So I’m purple with envy (yep, that’s one stage beyond green) at the folks who were lucky enough to attend the Rethinking Virginity conference at Harvard last week. I’m no longer a practical expert – why, my virginal days lie deep in the previous millennium – but I’d be a virgin at this sort of conference, one that straddles the academic, activist, and bloggy worlds. Oh, and it’s not just that I’d be mildly starstruck, though I’d love to meet Shelby Knox. The less famous folk had equally smart things to say. If you too want to feel mopey about staying home, Therese has got a very nice link farm from the conference.
Anyway, I’ve been mulling over those posts and triangulating them (hexatulating?) with Hanna Blank’s marvelous essay on process-oriented virginity in Yes Means Yes: Visions of Female Sexual Power and A World Without Rape. I’m basically on board with Blank’s suggestion that the world wouldn’t end if each person demarcated their virginity on their own terms. I especially love her idea (going back to St. Augustine, I shit you not!) that a rape survivor can define for herself whether she still wants to claim the title of virgin.
But part of me wants to say, Fuck virginity! What did it ever do for me, anyway? And can we cut out all this silly rhetoric about “losing” virginity? Grooving on my newfound sexual experience was pure win for me. I’m leaving out a few messy stories, sure, but on balance: pure fucking win.
And maybe we could just ditch virginity. Let it go up in smoke. Maybe we could talk instead about desires and acts and those particular people who set us humming.
But there is something important about “coming of age” sexually, and I wouldn’t want to lose that. Lux Alptraum’s wonderful Jezebel post on her conference panel provides the killer argument for why we still need “virginity.”
During the queer virginity panel, we examined how the notion of virginity—traditionally correlated with penis-in-vagina intercourse—transforms when mapped onto a queer identity. Though one panelist felt that the idea of virginity lost its meaning outside of a heterosexual relationship, I still feel that the experience of one’s first sexual relationship (however you define that) is significant enough to transcend gender, sexuality, and identity. In fact, in a queer space, loss of virginity can sometimes be more significant, as its that first sexual experience that solidifies an identity that might initially have been considered “questioning” or “curious.”
My own coming-of-age story was relentlessly heterocentric, yet I totally get what Lux is saying about the formation of identity. Our first really significant sexual encounter shapes our sense of self – not immutably, but importantly. And it’s not just a matter of sexual-orientation as identity, though that’s obviously a huge deal. The demise of virginity can also be about claiming adulthood, learning a serious new way to play as an adult, relating differently to one’s body, moving a relationship to a deeper level, realizing that sex isn’t always linked to love. And that’s a short list of how our early sexual experiences may mold our identities and body-mind loops; maybe you’ve got more? If so, please bring ‘em up in comments.

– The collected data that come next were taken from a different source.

We ran GGA-PBE on Zn substituting for Hg (site 2 of 2) in a sheet of Hg₆O₇Si₂ (8.33% Zn doping) and found that its thickness d from the bottommost to the topmost atom is 4.259 Å, its average distance from the dopant site to its nearest neighbor is 1.813 Å and its per-atom area change ΔA/A_0 is 0.626 %.

When a nanosheet of S₂Se₄Sn₂V (C2/m) (2 ML) is calculated with PBE+D3(BJ), the thickness d from the bottommost to the topmost atom is 9.328 Å and the mean interlayer spacing ⟨d⟩ is 5.794 Å.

First-principles data

Ti-Rh-Pt-Cu compound TiRhPtCu (space group #47), at 1.5 GPa by r²SCAN -> density of electronic states g(E) within roughly 0.2 eV on either side of the Fermi level 0.199 states/eV per atom, average Fermi velocity 4.232 10⁵ m/s
indium bismuth sulfide In₄BiS₃ (space group #139), at 6 GPa by HSE -> density of electronic states g(E) within roughly 0.2 eV on either side of the Fermi level 0.292 states/eV per atom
Within r²SCAN on r²SCAN+rVV10 geometries, a C atom (in C8H11O2Si; bonded to 2 C and Si) of the adsorbed product of the step O-H* + SiPh(OMe)3 → O-SiPh(OMe)2* + MeOH on amorphous SiO2 surface at a coverage of 4.1 OH per nm² (coverage 0.69 per nm²) (remark: one small patch, and a learned potential made the glass; the surface is metastable, as it has a lower form; the product may have lower forms) is found to have a Bader charge on C in the ground state of -0.76 e, a net Bader charge of the core-ionized carbon atom, core-hole charge included of -1.52 e and a screening electrons gained by the adsorbate with the core hole (Bader count, which overstates charge transfer) of 0.08.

Simulation summary

Ag solute at the (101̄2)[12̄10] symmetrical tilt grain boundary in hcp Ru, on a Ru site at a distance of 1.3 Å from the grain boundary plane, 1 solute atom per 0.69 nm² of boundary by r²SCAN (remark: this method missed its lab check) => segregation energy from a substitutional site in bulk Ru (negative if bound) -0.32 eV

formula & space group & system & theory & remark & result & experiment \\
\hline
tetragonal Pd₂FeSc & I4/mmm, no. 139 & - & r²SCAN & the magnetic order is undecided & largest site-resolved magnetic moment 3.26 μ_B; volume magnetization μ_0M 0.61 T; magnitude of the spin polarization at the Fermi level 34 % & - \\
rhombohedral ZrBa₄O₆ & R3̄c, no. 167 & - & r²SCAN & - & ΔH_f -3.10 eV atom⁻¹ & - \\
hexagonal NbScN₂ & P6₃/mmc, no. 194 & - & HSEsol & - & ΔH_f -1.95 eV atom⁻¹ & - \\
orthorhombic AuK₃ & Pnma, no. 62 & - & r²SCAN+rVV10 & - & ΔH_f -0.11 eV atom⁻¹ & - \\
hexagonal Ta₂TiCsS₆ & P6̄2m, no. 189 & - & r²SCAN & - & ΔH_f -1.43 eV atom⁻¹ & - \\
hexagonal AgPd₃ & P6₃/mmc, no. 194 & - & r²SCAN & - & ΔH_f -0.02 eV atom⁻¹ & - \\
Mg29Hf6BiN4 & P3m1 & no spin & r²SCAN & - & atomic volume 20.6 Å^3/atom & - \\
orthorhombic Al₄Pb₃O₉ & Cmm2, no. 35 & - & HSE06 & - & magnetic moment 0.00 μB/atom & - \\
rhombohedral Zr₂CaO₂(011̄8) slab & R3̄m, no. 166 & - & r²SCAN & - & work function Φ 3.03 eV & - \\
cubic Al₄Ga₉Cs₃As₁₀ & Pm3̄, no. 200 & - & r²SCAN+rVV10 & - & ΔH_f -0.43 eV atom⁻¹ & - \\
cubic TcMn₁₅N₁₆(301) slab & Im3̄m, no. 229 & - & r²SCAN & - & E_surf 1.29 J/m2 & - \\
orthorhombic Ti₃GeSi₂(113) slab & Cmcm, no. 63 & slab: large & BEEF-vdW, on RPBE's structures & - & energy of adsorption E_ad of hydrogen at the BEEF-vdW level -0.22 eV; energy of adsorption E_ad of nitrogen at the BEEF-vdW level -1.12 eV; difference in adsorption energies ΔE_ads(H) − ΔE_ads(N) at the BEEF-vdW level 0.91 eV & - \\
Y3Ga5O12 & Ia-3d & - & HSE06 & - & calculated band gap E_g 5.36 eV & optical gap 5.93 eV (8 K, host exciton peak) \\
orthorhombic HfTeS & Pnma, no. 62 & - & r²SCAN & - & atomic volume 21.3 Å^3/atom & - \\
MoN & Cmce & - & r²SCAN & - & D_calc 9.06 g/cm^3; cohesive energy 5.73 eV atom⁻¹; DOS at E_F 0.32 per eV per atom & MoN (hexagonal): density 9.2 g/cm³ (298 K) \\
tetragonal Au₄Ti₄C₃ & P4/mmm, no. 123 & - & r²SCAN & - & atomic volume 13.6 Å^3/atom & - \\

formula, space group, method, result, measured
ZnCdGe₂Sb₄, I4̄, r2SCAN+rVV10, theoretical density 5.69 g/cm³; E_hull (compound itself excluded from the hull) 42 meV atom⁻¹; crystal binding energy relative to isolated atoms 2.79 eV/atom, -
Ru₂CaB₂, I4/mmm, r²SCAN, theoretical density 5.65 g/cm³; E_hull (compound itself excluded from the hull) -20 meV atom⁻¹; crystal binding energy relative to isolated atoms 5.82 eV/atom; Fermi-level density of states 0.36 per eV per atom, -
SrSc4Pd5, P4/mmm, r²SCAN, theoretical density 6.91 g/cm³; E_hull (compound itself excluded from the hull) 10 meV atom⁻¹; crystal binding energy relative to isolated atoms 4.68 eV/atom; Fermi-level density of states 0.54 per eV per atom, -
FeMgGe₂O₆, C2/c, r2SCAN+U, theoretical density 4.79 g/cm³; E_hull (compound itself excluded from the hull) 9 meV atom⁻¹, -
PtGe₆₄, R3̄m, r²SCAN, theoretical density 5.43 g/cm³; E_hull (compound itself excluded from the hull) 40 meV atom⁻¹; crystal binding energy relative to isolated atoms 3.88 eV/atom; Fermi-level density of states 0.01 per eV per atom, -
Zn₂AgBO₄, I4̄2m, r²SCAN, theoretical density 6.25 g/cm³; E_hull (compound itself excluded from the hull) 45 meV atom⁻¹; crystal binding energy relative to isolated atoms 4.52 eV/atom, -
IrCuAl2, P4/mmm, r2SCAN+rVV10, theoretical density 9.83 g/cm³; E_hull (compound itself excluded from the hull) 88 meV atom⁻¹; crystal binding energy relative to isolated atoms 5.42 eV/atom; Fermi-level density of states 0.25 per eV per atom, -
gallium antimonide (GaSb), I4/mmm, r2SCAN+rVV10, theoretical density 6.82 g/cm³; E_hull (compound itself excluded from the hull) 274 meV atom⁻¹; crystal binding energy relative to isolated atoms 2.85 eV/atom; Fermi-level density of states 0.48 per eV per atom, "GaSb (F-43m): cohesive energy = 138.6 kcal/mol; GaSb (zincblende, F-43m): density = 5.62 g/cm³"
Mg15TaSi16O48, Cm, r²SCAN, theoretical density 4.43 g/cm³; crystal binding energy relative to isolated atoms 5.79 eV/atom, -
lithium nickel borate (LiNiBO₃), C2/c, r2SCAN+U, theoretical density 3.69 g/cm³; E_hull (compound itself excluded from the hull) 57 meV atom⁻¹, -
weberite-type calcium pyroantimonate, -, r2SCAN+rVV10, theoretical density 5.21 g/cm³; E_hull (compound itself excluded from the hull) -88 meV atom⁻¹; crystal binding energy relative to isolated atoms 5.15 eV/atom, -
HfIn₂S₃, P2₁/m, r2SCAN+rVV10, theoretical density 5.76 g/cm³; E_hull (compound itself excluded from the hull) 30 meV atom⁻¹; crystal binding energy relative to isolated atoms 4.64 eV/atom, -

So how would I redefine virginity? As much as I like Blank’s model, I think it’s too purely personal. We also need a more interpersonal way of understanding virginity. That is, unless we want to say masturbation counts as unravelling virginity – but I don’t want to go there, not least because I value the interpersonal dimension. Masturbation also opens the door to virginity loss among the under-three set. This seriously squicks me. The small people need to freedom to discover boyparts and girlparts without the baggage of innocence and experience. (Baby Jesus, for instance!) Let’s just stipulate: no virginity loss for the sippy-cup crowd.
For the rest of us? Well, I sort of like the idea of seeing a “first orgasm” (also from Blank) as the watershed. But for some of us, the orgasm gap could mean we’ll be in our forties when we shed our virginity. Great for Hollywood, just not what I sought at age 20.
So how about this: Virginity ends the first time you engage in partnered sexual activity and have an epiphany – either during or after – with orgasm or without – when you suddenly know: “Oh, this is what all the fuss is about!” This needn’t be penetrative sex; anything that makes you seriously swoon could count.
Alternative definitions, refinements, personal stories – all are welcome in comments!
Every sex post deserves a tulip, wouldn’t you say? I’m sure I’ve already recycled Luce Irigaray’s pun on “two-lips” (that meet as one). Photo from in front of my house about ten days ago.